=== Requirement 1 ===
Check each statement against the excerpt on flagged functions and answer yes or no, quoting the deciding words exactly.
(a) The output limit is 25 functions per file.
(b) A match on an integer counts as normal nesting +1.
(c) Cognitive complexity adds more than 10% accuracy.
=== Requirement 2 ===
Please list all the labels in capital letters that the excerpt on flagged functions gives under "Classify as:", leaving out their descriptions.
=== Requirement 3 ===
Using the excerpt on flagged functions, answer these:
(a) By what are flagged functions ranked before LOC is considered?
(b) Which three names stand in parentheses after "all major studies"?
(c) What three things are named as the surrounding context of a flagged function?

=== Excerpt to read ===
Rank flagged functions by: number of thresholds exceeded (descending), then LOC
(descending). Cap output at 15 functions per file, 25 per directory.
Why these metrics, not cyclomatic/cognitive complexity
LOC is the most stable defect predictor across all major studies (Menzies, Hatton,
Lessmann). Cyclomatic complexity correlates with LOC at r > 0.9 -- it catches
nothing LOC misses. Cognitive complexity adds only 5.26% accuracy and the Clippy
team placed their implementation in the restriction group as unreliable for Rust.
Independent threshold checks are transparent and evidence-based.
Rust match discount
An exhaustive match on an enum with <= 6 variants counts as nesting +0 (no increment).
Rust's exhaustive matching is a type-safety mechanism, not decision complexity. A
match on Result<T, E> or a 4-variant enum is idiomatic.
A match on a runtime value (integer, string) or an enum with >6 variants counts
as normal nesting +1.
Phase 2: Classification
For each flagged function, read it and its surrounding context (enclosing impl,
module doc, called functions). Classify as:
- ESSENTIAL -- complexity is inherent to the problem domain; leave alone
- ACCIDENTAL -- complexity is reducible; suggestions follow
- MIXED -- some essential, some accidental; suggestions target only the accidental part
Use these tests to make the judgment:
-
Domain necessity: Would a clean-room reimplementation solving the same problem
have similar structure? If yes, the complexity is essential.

=== Given entries ===

Pb7Se5Te2 [C2/m], neutral selenium vacancy (site 3 of 3), 42 atoms per supercell, pure elements as reference by GGA-PBEsol → defect formation enthalpy ΔH_f 2.23 eV
Mn2Fe [C2/m] by MEAM (force field) → G_VRH 37.65 GPa, aggregate Young's modulus Y (VRH) 104.0 GPa, Poisson's ratio ν_H in the Hill approximation 0.381, aggregate compressional wave velocity V_P 5.103 km/s, transverse sound velocity v_t of the polycrystalline aggregate 2.236 km/s, Debye temperature Θ_D from the average sound velocity 326.7 K
titanium zirconium cobalt silicide (TiZrCoSi2) [F222] by GGA-PBEsol (remark: doubtful: it relaxed to a cell whose proportions differ from the given one's by over 8%) → bulk modulus B_0 157 GPa
In-Sn compound In8Sn [I4/mmm], (110) facet, 13.6 Å slab by GGA-PBEsol → vacuum work function 4.08 eV
Cu2SnSeTe2 [Cmc21] by r²SCAN → formation energy -0.21 eV atom⁻¹
YScN2 [I41/amd] by PET-OMAD-S+D3(BJ) (machine-learned potential) → lowest Γ-point phonon frequency excluding acoustic modes (imaginary reported as negative) 144.8 1/cm
palladium platinum telluride (PdPt3Te8) [R-3] by GGA-PBEsol → formation energy -0.31 eV atom⁻¹
Sn3GeS2Se6 [P3m1], neutral Se vacancy (site 6 of 6), 36-atom cell by LDA → theoretical max. energy gap near E_F 0.350 eV, theoretical energy gap between occupied and unoccupied states 0.350 eV
Pb4Sn2S2TeSe3 [Amm2] by LAK (remark: doubtful: it includes the strain energy of another functional's geometry) → E_mix (ref. Pb2SnSSe2 and Pb2SnSTe2, both I4/mmm) -5.777 meV per atom
YSc2O4 [Cmcm], P substituting for O (next to 2 Sc and 2 Y), 1 in 24 by r²SCAN → substitution energy E_sub 5.45 eV
La-Y-Ru-Zn compound LaYRu2Zn [Cm], titanium substituting for yttrium, 1 out of 6 by vdW-DF-C09 (remark: doubtful: it includes the strain energy of another functional's geometry) → substitution energy E_sub 0.89 eV
Y-Rh-Cu compound Y2Rh3Cu [R-3m], gold substituting for copper, 12.5% Au-doped by r²SCAN → cell parameter a 5.402 Å, c-axis length 12.35 Å, mean distance between the dopant and its 6 nearest neighbours 2.659 Å, relative change in mean atomic volume 0.812 %
zinc tungsten oxide (ZnWO4) [P2_1/c], (001) facet, 5.1 Å slab by r2SCAN+rVV10 → EA 4.45 eV
Ca2Cu3ZnGa4 [P-4m2], Ge substituting for Ga (site 3 of 3), 1 in 16 by optB88-vdW (remark: doubtful: it includes the strain energy of another functional's geometry) → substitution energy E_sub -0.09 eV
SnGeSSe3 [P2_1/m], free-standing 2D crystal, number of layers: 1 by rVV10 → EA 5.80 eV
ZrZn2Sb [I-4m2] by PET-MAD-S 1.6 (machine-learned potential) → elastic tensor component C44 58.23 GPa, Poisson's ratio ν_H in the Hill approximation 0.243, aggregate compressional wave velocity V_P 4.734 km/s, transverse sound velocity v_t of the polycrystalline aggregate 2.758 km/s, Debye temperature Θ_D from the average sound velocity 343.6 K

=== Response area 1 ===
(a) No: "Cap output at 15 functions per file, 25 per directory."
(b) Yes: "A match on a runtime value (integer, string) or an enum with >6 variants counts as normal nesting +1."
(c) No: "Cognitive complexity adds only 5.26% accuracy"

=== Response area 2 ===
- ESSENTIAL
- ACCIDENTAL
- MIXED

=== Response area 3 ===
(a) Number of thresholds exceeded (descending)
(b) Menzies, Hatton, Lessmann
(c) Enclosing impl, module doc, called functions